[[ SUPPLIED PASSAGE open ]]

[PHP-DEV] Consensus on argument validation for built-in functions

Hello everyone,

I’d like to align on the approach to validating arguments for built-in functions (usually for flag inputs). Some ongoing discussions in PRs:

In some cases, changes introduced ValueError immediately in the next version, without a deprecation phase. To ensure a consistent approach, I propose the following:

  1. Introduce a deprecation notice in the next minor version.
  2. Raise a ValueError in the following minor version.

If needed, I can create RFC, but as described by a few people in the discussions, we can avoid it having the consensus. What do you think?

Kind regards,

Jorg Sowa

My vote is on straight to ValueError without RFC. Deprecations should
only be limited to meaningful changes in functionality, not fixing
bugs or undefined behaviour. Lack of argument validation is not a
behaviour users would have relied on in past.

On Monday, 10 March 2025 at 23:07, Jorg Sowa <jorg.sowa@gmail.com> wrote:

Hello everyone,

I’d like to align on the approach to validating arguments for built-in functions (usually for flag inputs). Some ongoing discussions in PRs:
- ext/standard: validate mode in array_filter() by jorgsowa · Pull Request #15647 · php/php-src · GitHub
- array_change_key_case(): Throw ValueError on invalid argument by Girgias · Pull Request #15883 · php/php-src · GitHub
- ext/standard: pathinfo() check flags argument validity. by devnexen · Pull Request #17859 · php/php-src · GitHub

In some cases, changes introduced ValueError immediately in the next version, without a deprecation phase. To ensure a consistent approach, I propose the following:

1. Introduce a deprecation notice in the next minor version.
2. Raise a ValueError in the following minor version.

If needed, I can create RFC, but as described by a few people in the discussions, we can avoid it having the consensus. What do you think?

[[ SUPPLIED PASSAGE closed ]]

TASKS -
**A)** List every pull request number given in the PHP-DEV thread on argument validation, each with the function it concerns.
**B)** For each statement, answer yes or no as to whether it agrees with the PHP-DEV thread on argument validation, and quote the words that decide it: (i) The proposal places a deprecation notice in the next minor version. (ii) The vote cast in the thread is for holding an RFC before moving to ValueError. (iii) In some cases, a deprecation phase came before changes introduced ValueError.

[[ EXTRACTED RECORDS open ]]

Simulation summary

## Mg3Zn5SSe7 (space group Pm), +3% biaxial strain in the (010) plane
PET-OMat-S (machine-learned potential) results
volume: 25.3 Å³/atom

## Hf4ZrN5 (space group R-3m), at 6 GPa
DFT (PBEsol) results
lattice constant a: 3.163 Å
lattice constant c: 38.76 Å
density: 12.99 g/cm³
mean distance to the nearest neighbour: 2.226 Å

[[ EXTRACTED RECORDS closed ]]

SOLUTION LIST -
**A)**
- #15647: array_filter()
- #15883: array_change_key_case()
- #17859: pathinfo()

**B)**
(i) Yes: "Introduce a deprecation notice in the next minor version."
(ii) No: "My vote is on straight to ValueError without RFC."
(iii) No: "In some cases, changes introduced ValueError immediately in the next version, without a deprecation phase."